*PAGE EXTRACT*.
Connecting to your data

1. Connecting to your data

Welcome back! In the exercises so far, you've been uploading files directly into the chat. Now we're going to look at how data connections actually work — from flat files through to full integrations — and how to give AI the context it needs to analyze your data properly.

2. The flat file approach... and its limits

When you upload a file into an AI assistant, the tool loads the whole thing into its context window — its working memory. Every platform has size limits. Free tiers have the lowest. For a few thousand rows this works fine, and it's great for ad-hoc exploration. But it's not scalable, it's not reproducible, and for real organizational data, you'll hit those limits fast. It's a starting point, not a workflow.

3. Integrations: connecting to your real data

For anything beyond ad-hoc work, you need integrations. MCP — Model Context Protocol — is one emerging standard for connecting AI assistants directly to data platforms, and it's being adopted broadly. Snowflake's MCP server, for example, lets a compatible AI assistant see your Snowflake tables, explore schemas, and run queries against them, with results returned right into the chat.

4. Meeting your data for the first time

Once you're connected, you need to understand what you actually have. Traditionally, that was laborious. I used to spend hours dragging and dropping in Tableau, but AI changes this completely. Ask for an overview and you'll get field types, sample values, early patterns, and potential quality issues — a starting point that used to take hours and now takes seconds.

5. The context problem

Here's the catch. AI assistants have no inherent context about what your data actually means in your business. They make educated guesses based on field names and sample rows — and honestly, they're often surprisingly good at it. But if your field is called something like Rev_Q4_Adj, the AI doesn't know whether that's revenue adjusted for returns, for currency, or something entirely specific to your organization. Guessing isn't good enough for serious analysis.

6. Data dictionaries and semantic layers

The fix is to give AI that context explicitly, right at the start of the conversation. A data dictionary describes the structure of the data: data types, allowed values, and relationships. That’s a good start.

7. Data dictionaries and semantic layers

A semantic layer goes further: it describes how your data is actually used in your business — how key metrics are defined, what "customer" means in your organization. Together, they close the gap between what the AI can infer and what it actually needs to know.

*EXERCISE BRIEF*.
Going by the text on connecting to your data, please mark each statement yes if the text agrees with it or no if it does not, and quote the deciding words exactly: (a) Free tiers have the highest size limits. (b) Snowflake's MCP server lets a compatible AI assistant run queries against Snowflake tables. (c) A data dictionary describes allowed values.

*RECORD SET*.
Simulation summary

We ran DFT-r2SCAN on MoLa₂O₆ (C2/m, No. 12) and found that its heat of formation is -3.13 eV/atom.

When PdMnThSi₂ (P4₂/mmc, No. 131) is calculated with DFT-r2SCAN, the average volume per atom is 17.7 Å^3/atom.

When SiO₂N (Fdd2, No. 43) is calculated with GW (G0W0 from r²SCAN), the calculated bandgap is 10.81 eV.

When Mg₂P₂O₇·3H₂O (P1, No. 1) is calculated with DFT-HSE06, the calculated bandgap is 7.36 eV.

When SnCoFeTi (R3̄m, No. 166) (double counting: fixed, kelvin: 600) is calculated with PBEsol+DMFT at 600 K with a fixed double counting, paramagnetic, the paramagnetic DMFT band gap is 0.0 eV, the DMFT quasiparticle mass enhancement m*/m_b is 2.2, the DMFT Sommerfeld coefficient per mole of formula units is 36.6 mJ/(mol K²), the largest long-time local moment (z component, paramagnetic DMFT) is 0.6 Bohr magnetons and the largest unscreened (instantaneous) local moment along one axis within DMFT is 1.80 Bohr magnetons.

We ran r²SCANh on orthorhombic lithium gallium sulfide and found that its magnetization M is 0.00 Bohr magnetons per atom.

When Ca₂BN₂F (R3̄m, No. 166) is calculated with DFT-r2SCAN, the heat of formation is -2.00 eV/atom.

When AlFeSrO₄ (C2/m, No. 12) is calculated with r²SCAN+U+rVV10, the theoretical density is 5.15 g/cm3 and the decomposition energy ΔE_d (compound minus competing phases) is 143 meV/atom.

When EuAg (Pnma) is calculated with DFT-PBE, the heat of formation is -0.34 eV/atom.

When Fe3SbAs2O12 (I41md) is calculated with r²SCAN+U, the theoretical density is 5.68 g/cm3 and the decomposition energy ΔE_d (compound minus competing phases) is 47 meV/atom.

We ran r²SCAN+D4 on 3R-molybdenum(IV) selenide (R3m, No. 160) and found that its average volume per atom is 20.8 Å^3/atom.

We ran DFT-PBE on potassium tetrathioantimonate (I4̄3m, No. 217) and found that its average volume per atom is 30.4 Å^3/atom. Experimentally, K3SbS4 (Cmc21) has a volume of 29.12 Å³/atom (diffraction).

We ran r²SCAN+rVV10 on SrSe₇O₁₅ (Pm, No. 6) and found that its magnetization M is 0.00 Bohr magnetons per atom.

When CaH₂B₂O₅ (I4̄2m, No. 121) is calculated with DFT-r2SCAN, the average volume per atom is 9.3 Å^3/atom.

When TcVCl₆ (P31m, No. 157) is calculated with r²SCAN+rVV10, the maximum local magnetic moment is 1.99 Bohr magnetons, the magnetic polarization J is 0.00 T and the magnetic energy difference ΔE = E_other − E_FM (lowest-energy other order) is -88 meV per magnetic atom.

When Ta₃LaO₉ (P4/mmm, No. 123) is calculated with DFT-r2SCAN, the magnetization M is 0.00 Bohr magnetons per atom.

When NiRbF₄ (P1̄, No. 2) is calculated with DFT-PBE, the average volume per atom is 17.8 Å^3/atom.

When Fe₃Sr₈N₈ (C2/m, No. 12) is calculated with DFT-PBE, the maximum local magnetic moment is 2.37 Bohr magnetons, the magnetic polarization J is 0.00 T, the Fermi-level spin polarization magnitude is 0.0 % and the magnetic energy difference ΔE = E_other − E_FM (lowest-energy other order) is -22 meV per magnetic atom.

We ran DFT-PBE on Al₂Ru₂Nd₂B (I4/mmm, No. 139) (remark: 4f moments left out) and found that its magnetization M is 0.00 Bohr magnetons per atom.

When Ag₂Tl₂GeTe₄ (Fmm2, No. 42) is calculated with r²SCAN+rVV10, the calculated bandgap is 0.30 eV.

We ran DFT-r2SCAN on NaSbSe₂ (C2/c, No. 15) and found that its theoretical density is 4.59 g/cm3, its decomposition energy ΔE_d (compound minus competing phases) is -57 meV/atom and its E_coh per atom is 2.93 eV/atom. Experiment gives NaSbSe2 (β, NaCl type, high-temperature modification, Fm-3m) a density of 4.68 g/cm³ (directly measured, not X-ray density).

We ran DFT-r2SCAN on Lu₂NaOF₅ (P1, No. 1) and found that its average volume per atom is 11.5 Å^3/atom.

We ran DFT-HSE06 on TaLu₂RbO₆ (P2₁/m, No. 11) and found that its calculated bandgap is 4.63 eV.

When VNiF₆ (R3̄, No. 148) is calculated with r²SCAN+U, the calculated bandgap is 1.41 eV.

When Cr₄UC₄ (I4/m, No. 87) is calculated with DFT-r2SCAN, the heat of formation is -0.14 eV/atom.

When RbSb2 (C2/m) is calculated with r²SCAN+rVV10, the heat of formation is -0.40 eV/atom.

When Tl₄Ge₃Br₁₂ (I4/mmm, No. 139) is calculated with HSEsol, the theoretical density is 5.79 g/cm3 and the decomposition energy ΔE_d (compound minus competing phases) is 108 meV/atom.

We ran an optimally tuned hybrid (PBE-based) on MgBeSi2N4 (Pc) and found that its min. direct gap minus E_g (optimally tuned hybrid DFT) is 0.31 eV, its tuned short-range exact-exchange mixing parameter is 29.3 % and its spread of the Wannier function used for tuning is 1.24 Å².

When Te₇SCl₂ (Cm, No. 8) is calculated with r²SCAN+D4, the calculated bandgap is 0.82 eV.

When NpTe₂ (Immm, No. 71) is calculated with DFT-r2SCAN, the average volume per atom is 33.0 Å^3/atom.

We ran DFT-r2SCAN on CuMn₂Nd₂Ge₄ (C222, No. 21) (remark: 4f moments left out) and found that its magnetization M is 0.90 Bohr magnetons per atom.

We ran DFT-r2SCAN on HfMgN₂ (I4₁/amd, No. 141) and found that its theoretical density is 8.59 g/cm3 and its E_coh per atom is 6.09 eV/atom.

Formula  Space group  lab value  Theory  Result
TiCrN2  R-3m, no. 166  -  r2SCAN meta-GGA  D_calc 5.79 g/cm^3; energy relative to competing phases 29 meV per atom; atomisation energy per atom 5.81 eV atom⁻¹; Fermi-level density of states 0.25 per eV per atom
Al2Ca3P4  C2/c, no. 15  density 2.474 g/cm³ (monoclinic, 200 K, calculated from X-ray cell)  r2SCAN meta-GGA  D_calc 2.48 g/cm^3; energy relative to competing phases -35 meV per atom; atomisation energy per atom 4.20 eV atom⁻¹
monoclinic distrontium silicate  -  Sr2SiO4 (phase not stated): density 4.5 g/cm³  r2SCAN meta-GGA  D_calc 4.54 g/cm^3; energy relative to competing phases -59 meV per atom; atomisation energy per atom 6.08 eV atom⁻¹
thiospinel magnesium thiochromite  -  -  r2SCAN meta-GGA  D_calc 3.23 g/cm^3; energy relative to competing phases -23 meV per atom; atomisation energy per atom 4.18 eV atom⁻¹
W5Li7O16  P1, no. 1  -  r2SCAN+U+rVV10  D_calc 7.05 g/cm^3; energy relative to competing phases 53 meV per atom
Rb2BaC2O6  R-3m, no. 166  -  r2SCAN meta-GGA  D_calc 3.75 g/cm^3; energy relative to competing phases 25 meV per atom; atomisation energy per atom 5.37 eV atom⁻¹
Ga3Se2S2  C2/m, no. 12  -  r2SCAN meta-GGA  D_calc 5.16 g/cm^3; energy relative to competing phases 210 meV per atom; atomisation energy per atom 3.32 eV atom⁻¹; Fermi-level density of states 0.18 per eV per atom
ThZnAsN  R-3m  -  r2SCAN meta-GGA  D_calc 8.37 g/cm^3; energy relative to competing phases -155 meV per atom; atomisation energy per atom 5.07 eV atom⁻¹
NbCs2F6  P-3m1, no. 164  -  r2SCAN meta-GGA  D_calc 4.53 g/cm^3; energy relative to competing phases -15 meV per atom; atomisation energy per atom 4.73 eV atom⁻¹
InAgGeSe4  I-4, no. 82  -  r2SCAN meta-GGA  D_calc 5.42 g/cm^3; energy relative to competing phases -9 meV per atom; atomisation energy per atom 3.20 eV atom⁻¹
Al2ZnHf  Cmcm, no. 63  -  r2SCAN meta-GGA  D_calc 7.41 g/cm^3; energy relative to competing phases 138 meV per atom; atomisation energy per atom 4.04 eV atom⁻¹; Fermi-level density of states 0.39 per eV per atom
SnCdCs2O4  I-4, no. 82  -  r2SCAN meta-GGA  D_calc 5.50 g/cm^3; energy relative to competing phases 49 meV per atom; atomisation energy per atom 3.71 eV atom⁻¹
Sn6V6Gd  P6/mmm, no. 191  -  r2SCAN meta-GGA  D_calc 7.83 g/cm^3; energy relative to competing phases -14 meV per atom; atomisation energy per atom 4.25 eV atom⁻¹; Fermi-level density of states 0.45 per eV per atom
ScB3O6  C2, no. 5  -  r2SCAN meta-GGA  D_calc 2.51 g/cm^3; energy relative to competing phases 42 meV per atom; atomisation energy per atom 6.84 eV atom⁻¹
Al4Zr5  P63/mcm, no. 193  -  r2SCAN+rVV10  D_calc 5.27 g/cm^3; energy relative to competing phases 65 meV per atom; atomisation energy per atom 5.43 eV atom⁻¹; Fermi-level density of states 0.67 per eV per atom
BiGa2Ca5  I4/mcm, no. 140  -  r2SCAN meta-GGA  D_calc 3.80 g/cm^3; energy relative to competing phases -5 meV per atom; atomisation energy per atom 2.95 eV atom⁻¹; Fermi-level density of states 0.43 per eV per atom
NbHf2C  R-3m, no. 166  -  r2SCAN meta-GGA  D_calc 11.35 g/cm^3; energy relative to competing phases 157 meV per atom; atomisation energy per atom 7.12 eV atom⁻¹; Fermi-level density of states 0.63 per eV per atom
GaScO3  C2/m, no. 12  -  r2SCAN meta-GGA  D_calc 4.59 g/cm^3; energy relative to competing phases 0 meV per atom; atomisation energy per atom 6.05 eV atom⁻¹
Ti3CN2  P-3m1  -  r2SCAN meta-GGA  D_calc 5.24 g/cm^3; energy relative to competing phases 11 meV per atom; atomisation energy per atom 6.85 eV atom⁻¹; Fermi-level density of states 0.36 per eV per atom
Mg2In7  P-31m  -  r2SCAN meta-GGA  D_calc 6.33 g/cm^3; energy relative to competing phases 33 meV per atom; atomisation energy per atom 2.29 eV atom⁻¹; Fermi-level density of states 0.41 per eV per atom
Al8SiO14  Pmc21, no. 26  -  r2SCAN+rVV10  D_calc 3.02 g/cm^3; energy relative to competing phases 127 meV per atom; atomisation energy per atom 6.45 eV atom⁻¹
Rh2BaGe2  I4/mmm, no. 139  -  r2SCAN meta-GGA  D_calc 7.58 g/cm^3; energy relative to competing phases -102 meV per atom; atomisation energy per atom 4.96 eV atom⁻¹; Fermi-level density of states 0.22 per eV per atom
CuAgF4  P21/c, no. 14  -  r2SCAN+U  D_calc 5.19 g/cm^3; energy relative to competing phases 19 meV per atom
RuLa2NaO6  P21/c, no. 14  -  r2SCAN meta-GGA  D_calc 6.20 g/cm^3; energy relative to competing phases -39 meV per atom; atomisation energy per atom 5.87 eV atom⁻¹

*TASK RESPONSE*.
(a) No: "Free tiers have the lowest."
(b) Yes: "lets a compatible AI assistant see your Snowflake tables, explore schemas, and run queries against them"
(c) Yes: "A data dictionary describes the structure of the data: data types, allowed values, and relationships."